**SELECTED EXCERPT**.
(W)hat will convince them? This, and this only: cease to call slavery wrong, and join them in calling it right. And this must be done thoroughly – done in acts as well as in words. Silence will not be tolerated – we must place ourselves avowedly with them. Senator Douglas’ new sedition law must be enacted and enforced, suppressing all declarations that slavery is wrong, whether made in politics, in presses, in pulpits, or in private. We must arrest and return their fugitive slaves with greedy pleasure. We must pull down our Free State constitutions. The whole atmosphere must be disinfected from all taint of opposition to slavery, before they will cease to believe that all their troubles proceed from us.- February 27, 1860
A Frosty Summer for Alan Dershowitz on Liberal Martha’s Vineyard
By Jess Bidgood and Julie Bosman, The New York Times
July 3, 2018
Acquaintances and friends of Mr. Dershowitz on the island confirmed that his increasingly vocal defenses of Mr. Trump on cable news have not been well received in these social circles, particularly in Chilmark, one of the most liberal enclaves of this liberal island — and the town where Mr. Dershowitz has owned a home for a quarter-century.
One Democratic couple who is used to running into Mr. Dershowitz at dinner parties said they have already been asking themselves: What are we going to do when we see Alan this summer?
“There’s been a lot of conversation,” Rose Styron, a poet and longtime Vineyard resident who is the widow of the author William Styron, said delicately, “and I have heard people express anger with him.”
On the eve of Independence Day, Mr. Dershowitz brought a simmering national debate over politics and social behavior to an island that prides itself on civility and diversity. For weeks, people who fiercely oppose the Trump administration’s immigration policies have engaged in social shaming, confronting members of the administration in public places.
In a Washington restaurant on Monday, a woman with a toddler approached Scott Pruitt, the administrator of the Environmental Protection Agency, and told him to resign over his policies and his repeated spending scandals. Kirstjen Nielsen, the homeland security secretary, was interrupted at a Mexican restaurant last month as protesters chanted during her meal. Employees at a Virginia restaurant urged the owner to ask Sarah Huckabee Sanders, the White House press secretary, to leave in response to Trump administration policies, including the deeply unpopular practice of separating migrant children from their parents at the border.
Now the debate has reached far beyond the capital, to a place that has long been both an escape for the wealthy and an open forum for intellectual debate, where figures like Valerie Jarrett, Vernon Jordan and Carly Simon can be spotted playing golf, chatting at a cocktail party, or picking up local vegetables at a farm stand. On the Vineyard, Mr. Dershowitz is one of the most outspoken defenders of Mr. Trump, in a place frequented for decades by Kennedys, Clintons, Obamas and other Democratic royalty.
“It’s rare that I meet a real Trump supporter among the summer crowd,” said Tony Horwitz, a Pulitzer Prize-winning author and year-round resident of the Vineyard.
Mr. Dershowitz is not the first high-profile figure on this island whose views have been met with disapproval: In 1972, an artist was reported to have tried to throw Robert S. McNamara, the defense secretary who was an architect of the Vietnam War, overboard from the ferry to Martha’s Vineyard.
In a phone interview from his Chilmark home, Mr. Dershowitz said that he has not supported Mr. Trump’s political agenda, but has merely defended the president’s civil liberties, as he would for any person. Mr. Dershowitz said that a Vineyard friend who is a professor at the Massachusetts Institute of Technology had led an email campaign against him; he declined to name the professor.

**ACTION ITEM**. According to the article on Alan Dershowitz and Martha's Vineyard, in which town on the island has he owned a home for a quarter-century? Please give only the name of the town.

**STUDY MATERIAL**.

Simulation summary

At the LDA level, a (111) superlattice composed of the perovskites SrTiO3 and CaTiO3 (repeated bilayers of 3 and 1 cation planes, free of stress, P1 symmetry, pseudocubic axes a, b, c from shortest to longest) (remark: the same calculation in PBEsol on the r2SCAN+rVV10 structure missed its lab check; its symmetry isn't settled) shows an ε∞ along a of 6.31, an ion-clamped dielectric constant along b of 6.20 and an optical dielectric constant along the c axis of 6.30. At the PBEsol level, SrZrO3 with the perovskite structure (+2% biaxial strain in the (110) film plane, Pnma symmetry, axes of the pseudocubic cell with a ≤ b) (remark: the same calculation in PBEsol on the r2SCAN+rVV10 structure missed its lab check) shows an ε∞ along a of 4.68, an ion-clamped dielectric constant along b of 4.68 and an optical dielectric constant along the c axis of 4.66. According to LDA, perovskite SrTiO3 with 4 Sr replaced by Ca in a supercell of 8 formula units ((110)-oriented film, 0% biaxial epitaxial strain, one SQS supercell, Pm symmetry, apc ≤ bpc) (remark: the same calculation in PBEsol on the r2SCAN+rVV10 structure missed its lab check; for one orientation of the dopants) has an ε∞ along a of 6.14, an ion-clamped dielectric constant along b of 5.72 and an optical dielectric constant along the c axis of 6.16. At the PBEsol on r²SCAN+rVV10 geometries level, perovskite SrTiO3 with 1 Ti replaced by Hf in a supercell of 4 formula units (stress-free, space group P1, pseudocubic axes a ≤ b ≤ c) (remark: this method missed its lab check; its symmetry isn't settled) shows an ε∞ along a of 5.65, an ion-clamped dielectric constant along b of 5.65 and an optical dielectric constant along the c axis of 5.50. At the PBEsol on r²SCAN+rVV10 geometries level, In/Mo co-substituted anatase TiO2 with 2 In and 1 Mo on the Ti sublattice per 8 f.u. (space group P1, fully optimized lattice, most stable atomic arrangement found, axes referred to ideal anatase with a ≤ b) (remark: this method missed its lab check) shows an ε∞ along a of 5.87, an ion-clamped dielectric constant along b of 6.11 and an optical dielectric constant along the c axis of 5.66. According to PBEsol, Sr2TiO4 in the Ruddlesden-Popper structure with 4 substitutional Ba on the Sr sublattice per 4-formula-unit cell (lowest arrangement found, stress-free, space group P4/nmm, the ideal Ruddlesden-Popper cell's axes a ≤ b) (remark: the same calculation in PBEsol on the r2SCAN+rVV10 structure missed its lab check) has an ε∞ along a of 5.25, an ion-clamped dielectric constant along b of 5.25 and an optical dielectric constant along the c axis of 4.94. At the LDA level, anatase TiO2:Mg (1 Mg replacing Ti, 1 O vacancy, 16-formula-unit cell) (minimum-energy configuration among those sampled, fully optimized, Pm symmetry, axes as in undistorted anatase, ordered a ≤ b) (remark: the same calculation in PBEsol on the r2SCAN+rVV10 structure missed its lab check) shows an ε∞ along a of 6.44, an ion-clamped dielectric constant along b of 6.16 and an optical dielectric constant along the c axis of 5.89. According to PBEsol on r²SCAN+rVV10 geometries, MgO:Be (rock salt, 1 Be_Mg in 16 f.u.) ((111) film clamped to the lattice of VN, space group Cm, pseudocubic axes a ≤ b ≤ c) (remark: this method missed its lab check) has an ε∞ along a of 3.15, an ion-clamped dielectric constant along b of 3.15 and an optical dielectric constant along the c axis of 3.16. At the PBEsol level, the Ruddlesden-Popper phase Ca3Sn2O7 (zero-stress Cmc2_1 structure, axes as in the ideal tetragonal RP cell, a ≤ b) (remark: the same calculation in PBEsol on the r2SCAN+rVV10 structure missed its lab check) shows an ε∞ along a of 4.17, an ion-clamped dielectric constant along b of 4.17 and an optical dielectric constant along the c axis of 4.07. At the LDA level, a rutile (100) TiO2/SnO2 SL (2 and 1 cation planes in turn, stress-free, space group Pnn2, the ideal rutile cell's axes) (remark: the same calculation in PBEsol on the r2SCAN+rVV10 structure missed its lab check; the rutile cell can't hold a distortion that may lower it) shows an ε∞ along a of 5.88, an ion-clamped dielectric constant along b of 6.04 and an optical dielectric constant along the c axis of 7.17. At the PBEsol level, SrTiO3 with the perovskite structure (epitaxial (111) film, misfit strain -1%, P1 symmetry, a ≤ b ≤ c in pseudocubic notation) (remark: the same calculation in PBEsol on the r2SCAN+rVV10 structure missed its lab check; its symmetry isn't settled) shows an ε∞ along a of 6.24, an ion-clamped dielectric constant along b of 6.24 and an optical dielectric constant along the c axis of 6.29. At the LDA level, rock-salt MgO with 4 Be for Mg in 16 formula units (one quasi-random cell, (001) film at 0% biaxial strain, space group P1, pseudocubic axes a ≤ b) (remark: the same calculation in PBEsol on the r2SCAN+rVV10 structure missed its lab check) shows an ε∞ along a of 3.14, an ion-clamped dielectric constant along b of 3.15 and an optical dielectric constant along the c axis of 3.14. According to PBEsol on r²SCAN+rVV10 geometries, Sr2TiO4 in the Ruddlesden-Popper structure with 2 substitutional Ca on the Sr sublattice per 4-formula-unit cell (lowest arrangement found, stress-free, space group Cm, the ideal Ruddlesden-Popper cell's axes a ≤ b) (remark: this method missed its lab check; its symmetry isn't settled) has an ε∞ along a of 5.14, an ion-clamped dielectric constant along b of 5.15 and an optical dielectric constant along the c axis of 4.83. At the LDA level, the rutile phase of TiO2 ((001) film strained 25% of the way to the lattice of MoO2, space group I212121, the ideal rutile cell's axes a ≤ b) (remark: the same calculation in PBEsol on the r2SCAN+rVV10 structure missed its lab check; its symmetry isn't settled) shows an ε∞ along a of 7.22, an ion-clamped dielectric constant along b of 7.22 and an optical dielectric constant along the c axis of 8.92. According to PBEsol on r²SCAN+rVV10 geometries, SrTiO3 perovskite (1 Ti_Sr + 1 Sr vacancy per 4 f.u.) (lowest-energy configuration found, zero stress, space group P1, pseudocubic axes with a ≤ b ≤ c) (remark: this method missed its lab check) has an ε∞ along a of 5.48, an ion-clamped dielectric constant along b of 5.37 and an optical dielectric constant along the c axis of 4.99. According to LDA, rutile-phase TiO2 containing 2 Al in place of Ti and 1 vacant O site per 16 formula units (lowest arrangement found, (100) film at 0% biaxial strain, space group Fmm2, the ideal rutile cell's axes) (remark: the same calculation in PBEsol on the r2SCAN+rVV10 structure missed its lab check; functionals give different space groups) has an ε∞ along a of 6.27, an ion-clamped dielectric constant along b of 6.27 and an optical dielectric constant along the c axis of 7.71.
Simulation summary

[PBEsol] Mo2Ti (Fmmm, orthorhombic): compression modulus = 213 GPa
[vdW-DF3-opt1] Ca2ZnGa (Fm-3m): lowest optical phonon frequency at Γ (imaginary shown as negative) = 82.96 cm-1
[r2SCAN+SOC] Cd3MgTe4 (Amm2, orthorhombic): cell volume per atom = 35 Å³ per atom
[DD-r2SCANH] CuAu-ordered InGaP2 (P-4m2), +0.5% uniaxial strain along [001]: calculated Eg = 1.8 eV [measured: unstrained Ga0.5In0.5P (alloy, F-43m): band gap 1.9 eV (298 K, direct, random alloy (disordered Ga/In))]
[PBEsol] TiSiC2 (P-4m2, tetragonal) (remark: without LO-TO splitting): highest-frequency Γ mode without LO–TO splitting = 762 cm-1
[SevenNet-l3i5 (machine-learned potential)] Cu2CoSiS4 (I-42m) (remark: not the ground state): lowest optical phonon frequency at Γ (imaginary shown as negative) = 79.74 cm-1
[PET-MAD-S 1.6 (machine-learned potential)] B4Sb3As (P-43m, cubic): cell volume per atom = 17 Å³ per atom
[B3PW91] GaCu2BTe4 (I-4, tetragonal), +1% [100] uniaxial strain, lateral dimensions fixed: calculated direct band gap = 2.045 eV
[PBEsol] Al3As2Sb (Imm2, orthorhombic) (remark: doubtful): average electronic part of the relative permittivity = 10.59, isotropic average of the lattice thermal conductivity tensor at room temperature = 34.70 W/mK, mean phonon thermal conductivity κph at room temperature, excluding phonon-isotope scattering = 35.17 W/mK, isotropically averaged refractive index n(λ → ∞) = 3.254
[vdW-DF2] KLi2SeCl (I4mm): cell volume per atom = 24 Å³ per atom
[DSH] Hg2Cd3S5 (R3m, rhombohedral): calculated direct band gap = 1.407 eV
[PBEsol] HgGaAlTe4 (I-4) (remark: doubtful): low-frequency dielectric constant = 14
[PBEsol] SnMg2SiN4 (I-42m, tetragonal), at 2 gigapascals: lowest optical phonon frequency at Γ (imaginary shown as negative) = 200.3 cm-1, average electronic part of the relative permittivity = 5.390, isotropically averaged refractive index n(λ → ∞) = 2.322, optical birefringence (extraordinary minus ordinary) = -0.188
[r2SCAN] In3Se2SF3 (R32, rhombohedral) (remark: without LO-TO splitting): highest-frequency Γ mode without LO–TO splitting = 377 cm-1
[PBEsol] La3BiSe3 (C2/m): calculated direct band gap = 0.958 eV
[PBEsol] GaHg3Sr (I4mm, tetragonal), +1.5% [100] uniaxial strain (remark: without LO-TO splitting): highest-frequency Γ mode without LO–TO splitting = 179 cm-1
[PBEsol] InAgZr2 (Cmmm, orthorhombic): cell volume per atom = 20 Å³ per atom
[PBEsol] Ti10CdIn (C2/m): compression modulus = 115 GPa
[HISS] CuBS2 (I-42d, tetragonal), (100) biaxial strain, ε = +0.75%: calculated direct band gap = 3.292 eV [measured: CuBS2 (I-42d): optical gap 3.61 eV (at an unstated temperature, by diffuse reflectance, on a powder)]
[EAM (force field)] Mo4WTa (Cmmm, orthorhombic), (010) biaxial strain, ε = -3%: E_strain = 41.11 meV atom⁻¹, mean in-plane stress (negative in compression) = -13.52 GPa
[PBEsol+DMFT] CoSn2 (cobalt distannide) (I4/mcm, tetragonal): max. long-lived d moment (PM state) = 0.173 μ_B, largest equal-time local magnetic moment of any d shell = 1.393 μ_B, effective mass enhancement = 1.362
[optB86b-vdW] AlCuNiTi (F-43m, cubic), (001) biaxial strain, ε = +0.5%: N(E) within ~0.2 eV of EF = 0.521 states/eV per atom, Fermi velocity averaged over the Fermi surface = 3.108 10⁵ m/s, E_strain = 0.297 meV atom⁻¹, mean in-plane stress (negative in compression) = 0.762 GPa
[LDA] AgCo2MnN (P4/mmm, tetragonal): calculated Eg = 0.0 eV
[SevenNet-l3i5 (machine-learned potential)] SnSr2O2SeS (Cm, monoclinic): formation enthalpy = -1.9 eV per atom
[DD-RSH-CAM] post-perovskite calcium tin oxide: calculated Eg = 5.5 eV [measured: CaSnO3 (Pnma): optical gap 4.44 eV (at an unstated temperature)]
[HISS] Co3RuY2 (R-3m, rhombohedral): calculated Eg = 0.0 eV
[rev-vdW-DF2] ZrTaAg (P4/nmm): N(E) within ~0.2 eV of EF = 0.885 states/eV per atom
[r2SCAN+D3(BJ)-ATM] ZrHfSr2O6 (Cm, monoclinic): low-frequency dielectric constant = 13
[r2SCAN] WYMgSrO6 (Cm, monoclinic), using the CaMgYWO6 cell parameters (remark: without LO-TO splitting): highest-frequency Γ mode without LO–TO splitting = 806 cm-1
[MACE-MPA-0 (machine-learned potential)] VSi (P213, cubic): lowest optical phonon frequency at Γ (imaginary shown as negative) = 137.8 cm-1
[optB86b-vdW] In3Cu4Au (Pmm2, orthorhombic): N(E) within ~0.4 eV of EF = 0.400 states/eV per atom
[rMS-RPBEl] PdMo (Pmma, orthorhombic): N(E) within ~0.2 eV of EF = 0.774 states/eV per atom, Fermi velocity averaged over the Fermi surface = 3.867 10⁵ m/s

**REPLY TO THE EXERCISE**. Chilmark